| TASK GOAL |
Find the line with "MgCo4Ga3 in R-3m." in the entries below. Repeat it, every following line, and the line with "Answer: cell parameter a 4.089", exactly and with nothing added.

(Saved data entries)

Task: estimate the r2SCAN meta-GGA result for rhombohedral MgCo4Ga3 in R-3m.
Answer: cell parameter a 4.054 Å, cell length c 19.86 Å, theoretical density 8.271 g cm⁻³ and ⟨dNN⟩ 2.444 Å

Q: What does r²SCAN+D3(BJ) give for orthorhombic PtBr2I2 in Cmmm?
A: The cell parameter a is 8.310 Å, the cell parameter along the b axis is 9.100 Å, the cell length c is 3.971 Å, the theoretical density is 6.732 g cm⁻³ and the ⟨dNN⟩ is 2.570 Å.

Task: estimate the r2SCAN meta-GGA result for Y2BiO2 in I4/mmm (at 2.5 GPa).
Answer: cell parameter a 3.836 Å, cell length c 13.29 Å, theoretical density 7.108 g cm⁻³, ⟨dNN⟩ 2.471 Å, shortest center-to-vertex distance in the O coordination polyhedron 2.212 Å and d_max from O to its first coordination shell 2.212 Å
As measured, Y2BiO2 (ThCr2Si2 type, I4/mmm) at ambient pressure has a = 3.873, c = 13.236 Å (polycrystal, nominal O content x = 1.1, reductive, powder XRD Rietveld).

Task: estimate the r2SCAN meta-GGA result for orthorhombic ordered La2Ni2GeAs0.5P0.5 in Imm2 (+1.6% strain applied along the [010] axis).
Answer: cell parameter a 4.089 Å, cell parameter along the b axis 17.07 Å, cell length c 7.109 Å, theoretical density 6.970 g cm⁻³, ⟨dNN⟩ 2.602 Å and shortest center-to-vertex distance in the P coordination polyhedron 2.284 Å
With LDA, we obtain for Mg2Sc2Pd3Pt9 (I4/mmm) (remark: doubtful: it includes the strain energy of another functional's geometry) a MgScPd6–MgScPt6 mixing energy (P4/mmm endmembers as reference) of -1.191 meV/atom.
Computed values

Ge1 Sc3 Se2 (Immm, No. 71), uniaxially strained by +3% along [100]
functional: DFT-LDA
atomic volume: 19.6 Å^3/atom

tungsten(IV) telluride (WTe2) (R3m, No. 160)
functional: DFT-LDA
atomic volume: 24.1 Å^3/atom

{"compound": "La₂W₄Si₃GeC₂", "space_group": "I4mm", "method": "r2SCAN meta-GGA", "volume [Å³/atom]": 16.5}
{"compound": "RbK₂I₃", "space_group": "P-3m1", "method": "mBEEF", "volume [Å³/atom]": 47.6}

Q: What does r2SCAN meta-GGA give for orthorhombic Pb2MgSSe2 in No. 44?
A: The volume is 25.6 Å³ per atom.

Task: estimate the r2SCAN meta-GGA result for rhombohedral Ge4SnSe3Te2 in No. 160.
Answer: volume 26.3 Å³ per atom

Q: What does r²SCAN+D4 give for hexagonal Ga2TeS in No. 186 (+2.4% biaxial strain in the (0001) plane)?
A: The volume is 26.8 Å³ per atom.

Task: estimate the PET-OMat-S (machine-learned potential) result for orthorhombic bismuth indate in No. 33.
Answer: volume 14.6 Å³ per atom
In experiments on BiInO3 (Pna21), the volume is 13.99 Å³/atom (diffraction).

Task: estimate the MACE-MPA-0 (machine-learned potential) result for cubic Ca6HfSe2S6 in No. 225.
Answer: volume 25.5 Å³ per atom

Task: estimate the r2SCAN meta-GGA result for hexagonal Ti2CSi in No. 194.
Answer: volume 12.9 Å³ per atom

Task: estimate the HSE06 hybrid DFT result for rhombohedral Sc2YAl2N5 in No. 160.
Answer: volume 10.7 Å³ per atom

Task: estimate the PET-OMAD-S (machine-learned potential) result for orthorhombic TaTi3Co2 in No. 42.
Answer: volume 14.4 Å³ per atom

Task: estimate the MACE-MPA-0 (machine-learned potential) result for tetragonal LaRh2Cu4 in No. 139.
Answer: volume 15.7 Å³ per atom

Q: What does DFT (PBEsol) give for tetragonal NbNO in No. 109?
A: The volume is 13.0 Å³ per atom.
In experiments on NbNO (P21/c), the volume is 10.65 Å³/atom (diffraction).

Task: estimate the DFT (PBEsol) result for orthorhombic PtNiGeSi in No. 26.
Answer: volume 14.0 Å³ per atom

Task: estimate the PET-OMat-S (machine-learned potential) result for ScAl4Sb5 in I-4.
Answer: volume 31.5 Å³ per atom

...

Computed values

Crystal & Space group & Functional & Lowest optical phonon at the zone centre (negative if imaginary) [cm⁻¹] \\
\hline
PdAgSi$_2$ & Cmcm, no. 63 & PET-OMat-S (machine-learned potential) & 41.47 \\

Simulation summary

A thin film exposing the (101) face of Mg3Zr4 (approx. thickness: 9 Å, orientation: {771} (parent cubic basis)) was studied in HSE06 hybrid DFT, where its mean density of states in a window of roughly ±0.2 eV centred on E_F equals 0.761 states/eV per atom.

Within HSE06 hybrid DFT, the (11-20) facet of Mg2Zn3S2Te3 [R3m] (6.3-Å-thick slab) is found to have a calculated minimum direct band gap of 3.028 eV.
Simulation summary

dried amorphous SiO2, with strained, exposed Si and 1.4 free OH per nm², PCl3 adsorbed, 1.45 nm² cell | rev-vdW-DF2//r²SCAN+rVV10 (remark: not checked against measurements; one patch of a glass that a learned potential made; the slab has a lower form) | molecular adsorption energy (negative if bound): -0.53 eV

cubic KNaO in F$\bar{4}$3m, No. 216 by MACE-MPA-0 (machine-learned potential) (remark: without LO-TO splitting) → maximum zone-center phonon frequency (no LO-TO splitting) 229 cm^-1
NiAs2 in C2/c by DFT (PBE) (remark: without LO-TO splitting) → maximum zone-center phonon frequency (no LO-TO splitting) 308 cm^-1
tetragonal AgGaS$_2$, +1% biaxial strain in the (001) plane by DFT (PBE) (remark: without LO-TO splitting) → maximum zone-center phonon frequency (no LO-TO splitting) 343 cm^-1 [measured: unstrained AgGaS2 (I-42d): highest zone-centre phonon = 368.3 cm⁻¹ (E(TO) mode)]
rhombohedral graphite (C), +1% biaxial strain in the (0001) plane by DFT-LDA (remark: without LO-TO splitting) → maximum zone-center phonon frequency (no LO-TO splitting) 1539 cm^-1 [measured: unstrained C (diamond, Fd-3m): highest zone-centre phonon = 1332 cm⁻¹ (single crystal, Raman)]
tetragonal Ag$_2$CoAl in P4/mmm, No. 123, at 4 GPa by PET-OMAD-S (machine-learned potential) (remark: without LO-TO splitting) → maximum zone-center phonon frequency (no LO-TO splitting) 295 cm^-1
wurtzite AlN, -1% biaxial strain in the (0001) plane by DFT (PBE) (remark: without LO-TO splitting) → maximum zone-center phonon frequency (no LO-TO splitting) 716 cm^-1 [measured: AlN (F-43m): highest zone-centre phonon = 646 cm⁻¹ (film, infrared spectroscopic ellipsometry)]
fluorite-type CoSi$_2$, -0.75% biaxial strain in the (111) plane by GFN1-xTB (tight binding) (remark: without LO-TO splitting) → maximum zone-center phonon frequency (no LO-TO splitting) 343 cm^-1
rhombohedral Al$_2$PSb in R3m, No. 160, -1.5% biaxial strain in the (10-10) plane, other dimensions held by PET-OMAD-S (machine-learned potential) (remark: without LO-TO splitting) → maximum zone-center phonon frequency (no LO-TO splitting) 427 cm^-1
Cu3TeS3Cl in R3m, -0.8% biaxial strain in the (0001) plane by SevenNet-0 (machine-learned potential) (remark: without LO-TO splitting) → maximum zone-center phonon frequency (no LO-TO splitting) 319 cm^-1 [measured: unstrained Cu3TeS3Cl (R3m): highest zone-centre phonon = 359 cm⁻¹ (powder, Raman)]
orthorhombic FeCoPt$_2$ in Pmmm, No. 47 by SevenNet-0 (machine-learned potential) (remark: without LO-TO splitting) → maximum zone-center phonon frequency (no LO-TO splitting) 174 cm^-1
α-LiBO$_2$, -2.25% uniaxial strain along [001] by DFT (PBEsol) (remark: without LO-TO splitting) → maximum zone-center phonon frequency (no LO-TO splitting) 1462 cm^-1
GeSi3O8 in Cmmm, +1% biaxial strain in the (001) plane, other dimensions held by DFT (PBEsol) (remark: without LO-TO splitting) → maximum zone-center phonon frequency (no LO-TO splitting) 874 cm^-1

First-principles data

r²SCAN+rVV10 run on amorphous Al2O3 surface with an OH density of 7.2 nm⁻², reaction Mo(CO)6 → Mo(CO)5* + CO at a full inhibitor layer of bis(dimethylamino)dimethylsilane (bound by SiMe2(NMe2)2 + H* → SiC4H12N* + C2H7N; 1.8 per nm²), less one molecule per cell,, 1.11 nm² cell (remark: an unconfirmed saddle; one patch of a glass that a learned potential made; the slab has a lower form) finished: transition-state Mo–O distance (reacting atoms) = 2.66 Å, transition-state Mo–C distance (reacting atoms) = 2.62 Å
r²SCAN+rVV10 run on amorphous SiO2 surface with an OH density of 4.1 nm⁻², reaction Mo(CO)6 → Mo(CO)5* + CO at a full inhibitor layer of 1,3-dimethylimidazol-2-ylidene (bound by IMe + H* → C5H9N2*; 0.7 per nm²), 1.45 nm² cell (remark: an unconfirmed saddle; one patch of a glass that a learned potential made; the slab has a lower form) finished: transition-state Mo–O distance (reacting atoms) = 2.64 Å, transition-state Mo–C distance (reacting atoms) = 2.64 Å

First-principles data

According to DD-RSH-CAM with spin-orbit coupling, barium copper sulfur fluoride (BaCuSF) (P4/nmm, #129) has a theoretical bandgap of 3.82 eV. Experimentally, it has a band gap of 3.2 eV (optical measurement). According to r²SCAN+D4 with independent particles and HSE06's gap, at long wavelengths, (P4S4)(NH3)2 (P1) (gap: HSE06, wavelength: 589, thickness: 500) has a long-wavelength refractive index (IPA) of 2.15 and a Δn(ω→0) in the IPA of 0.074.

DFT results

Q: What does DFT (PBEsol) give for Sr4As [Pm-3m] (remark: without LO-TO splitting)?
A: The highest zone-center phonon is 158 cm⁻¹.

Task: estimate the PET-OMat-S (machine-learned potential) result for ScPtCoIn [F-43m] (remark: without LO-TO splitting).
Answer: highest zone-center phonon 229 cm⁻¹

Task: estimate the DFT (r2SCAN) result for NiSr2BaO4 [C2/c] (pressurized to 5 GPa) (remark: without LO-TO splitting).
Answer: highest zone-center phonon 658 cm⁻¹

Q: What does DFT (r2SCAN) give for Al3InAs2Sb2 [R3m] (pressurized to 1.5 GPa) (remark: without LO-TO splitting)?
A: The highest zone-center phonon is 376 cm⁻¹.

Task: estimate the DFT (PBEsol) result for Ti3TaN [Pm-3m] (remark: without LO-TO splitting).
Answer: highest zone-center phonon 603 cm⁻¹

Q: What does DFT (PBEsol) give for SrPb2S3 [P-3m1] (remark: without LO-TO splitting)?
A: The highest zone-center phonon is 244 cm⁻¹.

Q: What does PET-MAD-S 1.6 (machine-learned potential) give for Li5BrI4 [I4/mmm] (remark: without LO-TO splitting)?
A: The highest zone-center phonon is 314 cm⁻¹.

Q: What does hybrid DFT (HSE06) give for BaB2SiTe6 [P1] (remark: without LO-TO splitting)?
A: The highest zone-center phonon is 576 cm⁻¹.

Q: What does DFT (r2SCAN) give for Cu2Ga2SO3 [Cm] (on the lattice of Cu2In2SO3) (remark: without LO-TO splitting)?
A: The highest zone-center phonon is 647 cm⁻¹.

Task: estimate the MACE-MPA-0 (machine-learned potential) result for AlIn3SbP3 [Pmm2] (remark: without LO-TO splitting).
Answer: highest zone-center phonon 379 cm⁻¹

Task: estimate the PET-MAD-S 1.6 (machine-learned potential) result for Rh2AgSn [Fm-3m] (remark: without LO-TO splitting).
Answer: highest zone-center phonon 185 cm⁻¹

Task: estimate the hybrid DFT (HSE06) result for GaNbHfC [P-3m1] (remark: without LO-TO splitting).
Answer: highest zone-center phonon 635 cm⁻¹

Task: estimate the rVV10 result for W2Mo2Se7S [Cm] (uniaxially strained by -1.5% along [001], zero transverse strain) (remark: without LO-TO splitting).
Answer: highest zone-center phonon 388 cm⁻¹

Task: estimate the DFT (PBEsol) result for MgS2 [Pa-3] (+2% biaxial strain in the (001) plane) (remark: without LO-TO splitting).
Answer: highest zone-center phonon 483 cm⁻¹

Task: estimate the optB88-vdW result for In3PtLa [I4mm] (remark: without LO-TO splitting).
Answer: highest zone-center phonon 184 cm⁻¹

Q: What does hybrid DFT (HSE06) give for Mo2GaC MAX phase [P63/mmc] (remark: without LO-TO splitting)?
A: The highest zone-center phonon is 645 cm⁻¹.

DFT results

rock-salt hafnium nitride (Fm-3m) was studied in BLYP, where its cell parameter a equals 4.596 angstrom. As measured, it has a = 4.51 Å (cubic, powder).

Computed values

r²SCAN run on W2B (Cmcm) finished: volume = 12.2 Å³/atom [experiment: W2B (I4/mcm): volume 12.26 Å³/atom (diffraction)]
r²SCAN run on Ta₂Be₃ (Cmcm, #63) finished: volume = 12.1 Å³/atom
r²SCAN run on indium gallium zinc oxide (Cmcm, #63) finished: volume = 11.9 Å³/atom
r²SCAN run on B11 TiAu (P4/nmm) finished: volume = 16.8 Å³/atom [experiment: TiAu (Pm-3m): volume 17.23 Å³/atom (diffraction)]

| TASK ANSWER |
Task: estimate the r2SCAN meta-GGA result for rhombohedral MgCo4Ga3 in R-3m.
Answer: cell parameter a 4.054 Å, cell length c 19.86 Å, theoretical density 8.271 g cm⁻³ and ⟨dNN⟩ 2.444 Å

Q: What does r²SCAN+D3(BJ) give for orthorhombic PtBr2I2 in Cmmm?
A: The cell parameter a is 8.310 Å, the cell parameter along the b axis is 9.100 Å, the cell length c is 3.971 Å, the theoretical density is 6.732 g cm⁻³ and the ⟨dNN⟩ is 2.570 Å.

Task: estimate the r2SCAN meta-GGA result for Y2BiO2 in I4/mmm (at 2.5 GPa).
Answer: cell parameter a 3.836 Å, cell length c 13.29 Å, theoretical density 7.108 g cm⁻³, ⟨dNN⟩ 2.471 Å, shortest center-to-vertex distance in the O coordination polyhedron 2.212 Å and d_max from O to its first coordination shell 2.212 Å
As measured, Y2BiO2 (ThCr2Si2 type, I4/mmm) at ambient pressure has a = 3.873, c = 13.236 Å (polycrystal, nominal O content x = 1.1, reductive, powder XRD Rietveld).

Task: estimate the r2SCAN meta-GGA result for orthorhombic ordered La2Ni2GeAs0.5P0.5 in Imm2 (+1.6% strain applied along the [010] axis).
Answer: cell parameter a 4.089 Å, cell parameter along the b axis 17.07 Å, cell length c 7.109 Å, theoretical density 6.970 g cm⁻³, ⟨dNN⟩ 2.602 Å and shortest center-to-vertex distance in the P coordination polyhedron 2.284 Å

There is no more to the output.